Of course, as any (mostly) sane foursome would do when confronted with an arms-linked situation, we proceeded to do the Monkees-walk up the stairs, even going so far as to sing the theme song as we did so.
I'm not sure what it was - our shared musical tastes, our love for the Red Sox, or the simple fact that we shared a kooky sense of humor and could actually stand each other's presence for the duration of a show or ballgame - but we became good friends. A few years later, Chris decided he needed a change of scenery and relocated to the Washington, DC area. For the first six months or so, he was alone and miserable, and was questioning whether having moved was the right thing. Then he kicked himself in the ass, got it into gear, and started doing stuff to force himself to make friends...including a swing dancing class, which I'm pretty sure he'd admit he joined for the opposite-sex factor. After a few frightening (in-class) encounters with less desirable specimens of said opposite sex, he finally got up the stones to ask one of his classmates to go out with him, which they did (coincidentally, or perhaps not, one of their earliest dates was a Blues Traveler concert).

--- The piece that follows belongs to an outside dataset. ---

# Learned estimates of DFT results for known or invented materials

ML-r²SCAN+rVV10 predicts that amorphous S51Nb35Hf14 oxide (remark: a learned potential made the glass) has a density of 4.01 g/cm³. ML-HSE gives the P_S defect in Ge₂P₂S [Cmc2₁] (remark: further charges may be stable) a transition level above valence band (+1/0) of 0.23 eV. ML-r²SCAN gives Fe2IrPt [I4/mmm] a plasma frequency of 4.60 eV. ML-r²SCAN predicts that La-doped Ta at 600 K has a free energy of segregation to grain boundaries of -1.35 eV. ML-r²SCAN with HSE06 band edges predicts that the V_H defect in Ca(BrO₃)₂·H₂O [P2₁/c] (remark: further charges may be stable) has a transition level above valence band (+1/0) of 1.28 eV. ML-HSE predicts that a (101) slab of Ge₅SiSn [Cc] (from the bulk band edges) has an ionization energy of 4.79 eV. ML-r²SCAN+rVV10 with HSE06 band edges gives the Asᵢ defect in As₂InK₂Li [Cmce] (under the most favorable growth conditions for the defect) (remark: further charges may be stable) a formation energy with Fermi level in mid gap of 1.90 eV. ML-r²SCAN+rVV10 gives Ba₃H₅O₉PSi₂ [P2₁] a hole mass of 7.3 m_e. ML-r²SCAN with HSE06 band edges gives the Yb/GaN(101̄0) metal-semiconductor junction (remark: this method failed a lab check) an electron barrier of 0.97 eV. ML-r²SCAN gives Y2Pt6Ge [P-31m] a predicted band gap of 0.00 eV. an ML model of a dielectric-dependent hybrid+SOC predicts that the SrZrO₃/LaSc₀.₇₅In₀.₂₅O₃ heterojunction grown on BaZr₀.₅Sn₀.₅O₃(001) (remark: this method failed a lab check) has an electron barrier from the first layer into the second of 0.81 eV. ML-r²SCAN gives Lu₂MgO₄ [Fd3̄m] a bulk modulus of 143 GPa. ML-r²SCAN gives the (211) surface of Pd4Ge [Im-3m] a work function of 4.74 eV. ML-r²SCAN+rVV10 gives an YPd₃(110)/Mg(101̄1) stack (remark: this method failed a lab check) a work of separation of 3.14 J/m². ML-r²SCAN predicts that Li₁₁N₂P₇Ti [C2] (at 300 kelvin) has an isotopically pure lattice thermal conductivity of 2.06 W/(m K). an ML model of the study of a defect (r²SCAN, against HSE06's band edges) predicts that the C_Si defect in pyrite-type N₂Si (remark: further charges may be stable) has a defect's formation energy in mid-gap, under the growth that favours it of 3.40 eV. ML-r²SCAN predicts that As₂Ni₂PTi₃Zr₇ [Pnma] has a plasma frequency of 1.78 eV. ML-r²SCAN+rVV10 gives ZnInWO$_{x}$ glass (Zn:In:W = 49:34:17) (remark: a learned potential made the glass) a formation energy of -1.82 eV/atom. ML-HSE gives Ge₄O₁₁Rb₂Si [P1] an electronic permittivity of 2.54. ML-r²SCAN+U predicts that a (101̄) slab of F₃OPZn [P2₁/m] has a surface energy of 0.15 J/m². ML-r²SCAN+U gives Bi₄GeHfO₁₂Zr [P2₁] a hole mass of 3.6 m_e. ML-HSE gives CeAuPb [P63mc] a predicted band gap of 0.00 eV. ML-r²SCAN gives Ni₁₄WZn [P4/mmm] a phonon-limited resistivity at 300 K of 24.3 μΩ cm. ML-r²SCAN+rVV10 with HSE06 band edges predicts that Mg(0001) in contact with corundum-structured Al₂O₃(011̄2) has an electron barrier of 3.18 eV.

That was almost three years ago. Five days ago, he gave her a ring...which she accepted. And I couldn't be happier for them. So Chris, congratulations on finding the one. And Marissa, you know what you're getting into...eventually being married to a guy who doesn't mind looking like this at the ballpark.

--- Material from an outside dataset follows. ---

Learned estimates of DFT results for materials that may not exist (not first-principles results).

1. PbFCl-type CaHBr(001) on a cubic BaO(100) substrate: ML-r2SCAN+rVV10 with HSE06 band edges valence band step from BaO to CaHBr -3.13 eV
2. tetragonal AlGaAs2(100) [zincblende (110)] on a tetragonal Bi2O2Se(112) substrate: ML-r2SCAN+rVV10 with HSE06 band edges valence band step from Bi2O2Se to AlGaAs2 0.93 eV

Paul is another friend I met through the Blues Traveler list, probably around the time Chris and I met, or thereabouts. Paul and I went to a few shows together, including one largely uncomfortable run where I went out to Northampton with Chris, then hauled Paul and Chris up to Dartmouth, and ended up with a spectacularly terrible show at Brandeis, all in the space of a week. We don't keep in as regular touch as Chris and I do, as he moved to New York (and law school) just after graduating from Harvard. As you might imagine, the city is enough to keep anyone busy, and when you throw law school in the mix, well, you pretty much need to live with someone to keep in constant contact with them
About two and a half years ago, though, BT played a four-show run at Irving Plaza in New York, and I went down there for three of them. Before I left, I dropped Paul a line and said it'd be nice to get together at some point when I was down there, but we never made concrete plans. Then the last night of the run, I felt a tap on the shoulder - it was Paul. On Paul's arm (well, not literally - he's not the type to carry dwarfettes around) was a lovely lady by the name of Stacey. They'd just met sometime over the past few months, and they still had the "new relationship smell" (sort of like the new car smell) about them. They were quite the happy couple, and although they didn't share exactly the same musical tastes (and Paul's are quite extensive), she was game for just about anything he threw her way.

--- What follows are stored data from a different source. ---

A fitted model's guesses for possibly hypothetical materials (not simulated directly)

With ML-r2SCAN+rVV10 with HSE06 band edges, we obtain for hexagonal Nb₂AlC(0001)/cubic LiBr(100), fit 2 (remark: this method failed a lab check) an n-type Schottky barrier height of 1.8 eV.
With ML-hybrid DFT (HSE06), we obtain for silicon-arsenic-tellurium glass (11 at.% Si, 10 at.% As and 79 at.% Te) (remark: a learned potential made the glass) an estimated energy gap excluding band tails of 1.3 eV.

A fitted model's guesses for possibly hypothetical materials (not first-principles results).

When ZnIn3Ga3AgPd8 in Pnnm is calculated with ML-r2SCAN, the interband part of Im ε(ω) at a photon energy of 3 eV is 8.8.
When Ba3Nb8Bi in R3m is calculated with ML-r2SCAN, the interband part of Im ε(ω) at a photon energy of 3 eV is 15.9.
We ran ML-r2SCAN on Ba2Ag3MgIn4 in P-4m2 and found that its interband part of Im ε(ω) at a photon energy of 3 eV is 8.1.
We ran ML-r2SCAN on Ru2AgSi2 in P4/mbm and found that its interband part of Im ε(ω) at a photon energy of 3 eV is 10.9.
When Ba2Sr2AgSnAs5 in P2/m is calculated with ML-r²SCAN+rVV10, the interband part of Im ε(ω) at a photon energy of 3 eV is 10.7.
We ran ML-r2SCAN on TiAl2W2Mo4 in C2/m and found that its interband part of Im ε(ω) at a photon energy of 3 eV is 23.7.
When LaCrMnC2 in I-4m2 is calculated with ML-r2SCAN, the interband part of Im ε(ω) at a photon energy of 3 eV is 10.8.
We ran ML-r2SCAN on Sc2InS in R3m and found that its interband part of Im ε(ω) at a photon energy of 3 eV is 8.4.
We ran ML-r²SCAN+rVV10 on K3RbAm4Se8 in R-3m and found that its interband part of Im ε(ω) at a photon energy of 3 eV is 1.99.
We ran ML-r2SCAN on Sn5MgTe2 in I4/mmm and found that its interband part of Im ε(ω) at a photon energy of 3 eV is 14.5.
When Zr2BBi in P63/mmc is calculated with ML-r2SCAN, the interband part of Im ε(ω) at a photon energy of 3 eV is 12.6.
We ran ML-r2SCAN on Sc5ErCo4 in P4/mmm and found that its interband part of Im ε(ω) at a photon energy of 3 eV is 15.1.
We ran ML-r2SCAN on Ca2PtCu in Fm-3m and found that its interband part of Im ε(ω) at a photon energy of 3 eV is 5.90.
When Pt4Cu5As in C2/m is calculated with ML-r2SCAN, the interband part of Im ε(ω) at a photon energy of 3 eV is 11.9.
When Ag2Mg2Bi in P4/mbm is calculated with ML-r2SCAN, the interband part of Im ε(ω) at a photon energy of 3 eV is 9.2.
We ran ML-r2SCAN on CaAu2Al in R-3m and found that its interband part of Im ε(ω) at a photon energy of 3 eV is 4.96.
When YGaCr in P4/nmm is calculated with ML-r2SCAN, the interband part of Im ε(ω) at a photon energy of 3 eV is 12.2.
When CaRu6Ga12 in R-3m is calculated with ML-r2SCAN, the interband part of Im ε(ω) at a photon energy of 3 eV is 11.8.
When Y4AlSn3Rh7 in F-43m is calculated with ML-r2SCAN, the interband part of Im ε(ω) at a photon energy of 3 eV is 11.2.
When Y2Ni2Ge3 in C2/m is calculated with ML-r2SCAN, the interband part of Im ε(ω) at a photon energy of 3 eV is 13.3.
When Pd2Mg3Zn4 in C2/m is calculated with ML-r2SCAN, the interband part of Im ε(ω) at a photon energy of 3 eV is 10.5.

Over the next few years, we'd keep in occasional touch, I'd ask about how things were with him and Stacey, and they were always great. A blog entry here about a vacation together, an email there, and then randomly a couple of weeks ago we ended up in one of our biannual email exchanges when I mentioned that Chris had told me he was going to be proposing to Marissa. "Well, I've been playing it pretty close to the vest," he said, "but I'll be going that direction myself sometime within the next few weeks."